Nokia Solutions and Networks (NSN) has announced it is working on enhancements in LTE-Advanced, TD-LTE and HetNets by virtualising control of its products into a “telco cloud” environment in a bid to relieve traffic on operator networks.
The first such product to be modernised is NSN’s Operations Support System (OSS), which will now become NetAct 8 – a virtualised, single OSS for managing radio, core and transport networks – that provides off-the-shelf management of Network Function Virtualisation (NFV).
NFV was created by a consortium of services providers to deal with the issues affecting hardware such as lifecycles and storage in operators’ networks.

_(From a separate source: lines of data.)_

Simulation summary

| Compound | Symmetry | Theory | Computed min. direct gap [eV] |
|---|---|---|---|
| Ge$_2$BiSc$_3$Te$_8$ | Pm, #6 | DFT (PBEsol) | 0.399 |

HSE06+D3 predicts that Ag2Ga2Te3S (C2) has a formation energy of -0.37 eV/atom.
DFT (r2SCAN) gives Hf3VMn8 (P3m1) a formation energy of -0.14 eV/atom.
r2SCAN+rVV10 gives Bi2S6O21 (P-1) a formation energy of -1.41 eV/atom.
DFT (r2SCAN) predicts that Sn2ZnY (P4/nmm) has a formation energy of -0.48 eV/atom.
DFT (r2SCAN) predicts that HfMn (Pm-3m) has a formation energy of -0.01 eV/atom.
DFT (r2SCAN) predicts that Ni13Fe3 (P4/mmm) has a formation energy of -0.09 eV/atom.
DFT (r2SCAN) gives CaPd3Si2 (C2/m) a formation energy of -0.79 eV/atom.
DFT (r2SCAN) gives GaLiH4 (Cmcm) a formation energy of -0.15 eV/atom.
DFT (r2SCAN) predicts that Nb2S (C2/m) has a formation energy of -0.78 eV/atom.
DFT (r2SCAN) predicts that Y5Ni2Bi (I4/mcm) has a formation energy of -0.48 eV/atom.
r2SCAN+rVV10 gives BiPd2Li (Fm-3m) a formation energy of -0.42 eV/atom.
DFT (r2SCAN) predicts that Fe7Ca2O11 (C2/m) has a formation energy of -1.92 eV/atom.
r2SCAN+rVV10 predicts that Pb3V2O8 (R-3m) has a formation energy of -2.09 eV/atom. Experiment gives Pb3V2O8 (P21/c) a formation enthalpy of -567.7 kcal/mol (powder, 298.15 K, from the elements, solution calorimetry).
DFT (r2SCAN) predicts that Ti8Nb2Os (C2/m) has a formation energy of -0.13 eV/atom.
r2SCAN+rVV10 predicts that ZnCd2Hg2Se5 (I-4m2) has a formation energy of -0.54 eV/atom.
DFT (r2SCAN) gives Ba(SCN)2 (C2/c) a formation energy of -0.59 eV/atom.
rev-vdW-DF2 predicts that Bi3Se4 (R-3m) has a formation energy of -0.31 eV/atom. In the lab, Bi3Se4 (R-3m) shows a formation enthalpy of -204.5 kJ/mol (powder, 298 K, EMF of concentration cells).
DFT (r2SCAN) gives SnCo8Sc3 (R3m) a formation energy of -0.23 eV/atom.
DFT (r2SCAN) gives Ga2Co3V3 (R3m) a formation energy of -0.24 eV/atom.
DFT (r2SCAN) predicts that Ta2ZrC2 (C2/c) has a formation energy of -0.71 eV/atom.
DFT (r2SCAN) predicts that SnCuSc (P6_3mc) has a formation energy of -0.59 eV/atom.
DFT (r2SCAN) gives Mg2SrH6 (P4/mmm) a formation energy of -0.41 eV/atom.
r2SCAN+rVV10 predicts that ScCoCl (P-3m1) has a formation energy of -1.21 eV/atom.
DFT (r2SCAN) predicts that Rb3CO3F (R-3c) has a formation energy of -2.12 eV/atom.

{"compound": "NiSbTe", "space_group": "Pmn2_1, No. 31", "method": "HSEsol", "volume [Å³ per atom]": 21}
{"compound": "InGaAl4P6", "space_group": "P3m1, No. 156", "method": "DFT (PBEsol)", "lowest optical phonon at the zone centre (negative if imaginary) [cm⁻¹]": 43.82}
{"compound": "K3RbAg2Sb2", "space_group": "Pm, No. 6", "method": "DFT (PBEsol)", "remark": "doubtful", "static dielectric constant": 12}
{"compound": "Mn3SnGe2", "space_group": "P6/mmm, No. 191", "method": "HSE12s", "remark": "doubtful: it relaxed to a cell whose proportions differ from the given one's by over 8%", "volume [Å³ per atom]": 21}
{"compound": "ordered Ge0.25Si0.75", "space_group": "R-3, No. 148", "system": "+0.5% uniaxial deformation along [0001]", "method": "r2SCAN meta-GGA", "mean transverse strain [%]": -0.097}
{"compound": "AcLuO3", "space_group": "Cm, No. 8", "method": "r2SCAN meta-GGA", "remark": "doubtful: the cell's symmetry or starting geometry may have kept it from a lower structure", "highest zone-centre vibration of the computed cell [cm⁻¹]": 557.1, "energy of mixing from Ac2O3 and Lu2O3 in the P-3m1 structure [meV/atom]": 100.4}
{"compound": "YInS3", "space_group": "Cmc2_1, No. 36", "method": "PET-OMat-S+D3(BJ) (machine-learned potential)", "bulk modulus [GPa]": 37}
{"compound": "Ni2Ge", "space_group": "P63/mmc", "system": "+0.5% biaxial strain in the (11-20) plane", "method": "PET-OMat-S (machine-learned potential)", "energy relative to the unstrained cell [meV/atom]": 0.393, "mean in-plane stress, positive in tension [GPa]": 1.032}
{"compound": "Al2C", "space_group": "P-3m1, No. 164", "method": "HSE06 hybrid DFT", "volume [Å³ per atom]": 15}
{"compound": "Hf3TiCN2", "space_group": "I4mm, No. 107", "method": "DFT (PBEsol)", "lowest optical phonon at the zone centre (negative if imaginary) [cm⁻¹]": 135.8, "resistivity from phonons at 300 K (in the basal plane) [μΩ cm]": 36.23, "resistivity from phonons at 300 K (along c) [μΩ cm]": 35.99, "electron-phonon coupling constant λ": 0.645, "electrons' mean free path at 300 K [nm]": 3.330}
{"compound": "Li2CdSnTe4", "space_group": "I-42m, No. 121", "method": "SOGGA11", "volume [Å³ per atom]": 34}
{"compound": "La2Rh3Ge", "space_group": "R-3m, No. 166", "system": "-1.5% isotropic strain within the (0001) plane", "method": "vdW-DF3-opt2", "calculated band gap [eV]": 0.0}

According to PBEsol, RhPSe (P2₁3) has a shear modulus (Hill average) of 101.6 GPa, a Young's modulus (Hill average) of 254.0 GPa, an elastic constant C11 of 354.3 GPa, an elastic constant C12 of 77.02 GPa and an elastic constant C44 of 82.32 GPa.
At the PET-OMat-S (machine-learned potential) level, TiRh₂Ge₂ (I4/mmm) shows a shear modulus (Hill average) of 26.83 GPa, a Young's modulus (Hill average) of 75.91 GPa, an elastic constant C11 of 183.9 GPa, an elastic constant C12 of 122.0 GPa, an elastic constant C13 of 119.0 GPa and an elastic constant C33 of 256.3 GPa.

DFT results

Compound & Case & Functional & Average nearest-neighbor distance ⟨d$_{NN}$⟩ [Å] & Thickness t measured between outermost atomic centres [Å] & Cell length a [Å] & Mean distance between the tellurium site and the 3 closest atoms [Å] \\
\hline
tungsten telluride & sheet & DFT (PBE) & 2.744 & 3.632 & 3.563 & 2.744 \\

The technology aims to take standard IT virtualisation technology and consolidate network equipment into high volume servers, switches and storage that can then be situated in data centres, network nodes and end-user premises.
Examples of network functions that can be virtualised include HLR/HSS, MME, SGSN, GGSN/PDN-GW, RNC, Node B and eNode B in mobile network nodes, as well as other standard network functions such as BNG, CG-NAT and routers.
Phil Twist, NSN’s Head of Portfolio Marketing, Network Systems, told Mobile Europe that the vendor is following a four-step approach as it looks towards the telco cloud.
Step one concerns work it is currently doing with a number of operators who use commercial off-the-shelf advanced telecommunications architecture (COTSATCA) to move to an open-standards IT blade servers.
“We’ve been working very hard with VMWare and OpenStack to make sure that this can be agnostic, so that moving from a COTSATCA to an IT cloud environment is easier,” said Twist.
The second step involves the data connection gateways on LTE or 3G networks and how functions can be separated using NFV – effectively the creation of a software-defined network.
“We’re redefining the building blocks. Core networks were originally built with a series of discreet building blocks moving into discreet software applications running on a common platform,” explained Twist.
“So with the data connectivity part, you [will be able to] separate the control from the data and still handle all the various service functions that you need like packet inspection and tunnel inspection [for example], and that means redefining the architecture so [it] is ready to use a software-defined transport layer as and when this becomes available.”
The third step involves adapting the RAN network to support cloud services, which refers to NSN’s ambitious Liquid Applications base station caching solution.
NSN has already made some headway here, having conducted trials with various operators, such as SK Telecom, which announced last month that it has successfully managed to turn a base station into a local hub for providing services during lab tests.
The final fourth step of the plan involves implementing the first three steps, combining the Liquid Applications solution with optimisation and network intelligence that is able to understand all aspects of the network, from the core network cloud to the transport layer cloud to the RAN cloud once they are set up.
One of the key considerations in making telco cloud a reality is focusing on security, according to NSN.
“It’s easier to build a network without taking security into account. It’s more complex when you do. The methods we’re putting into place ensure that the PKI downloads to a base station so that a small cell or a new LTE eNode B can start working automatically without you having to visit the site with a software licence and set it up manually [to ensure security],” said Twist.
He revealed NSN is also working on an end-to-end solution that can embed security elements into all parts of the network, including the cloud, and will share more details about it this month.
Other key considerations to deploying telco cloud include enabling QoS across multiple IT platforms and delivering vendor-agnostics standards.
NSN’s point of differentiation is that it is the only vendor that is focusing on a cloud stack that is truly agnostic, Twist said. There is a “dramatic” shift towards software and the commoditisation of IT, he concluded.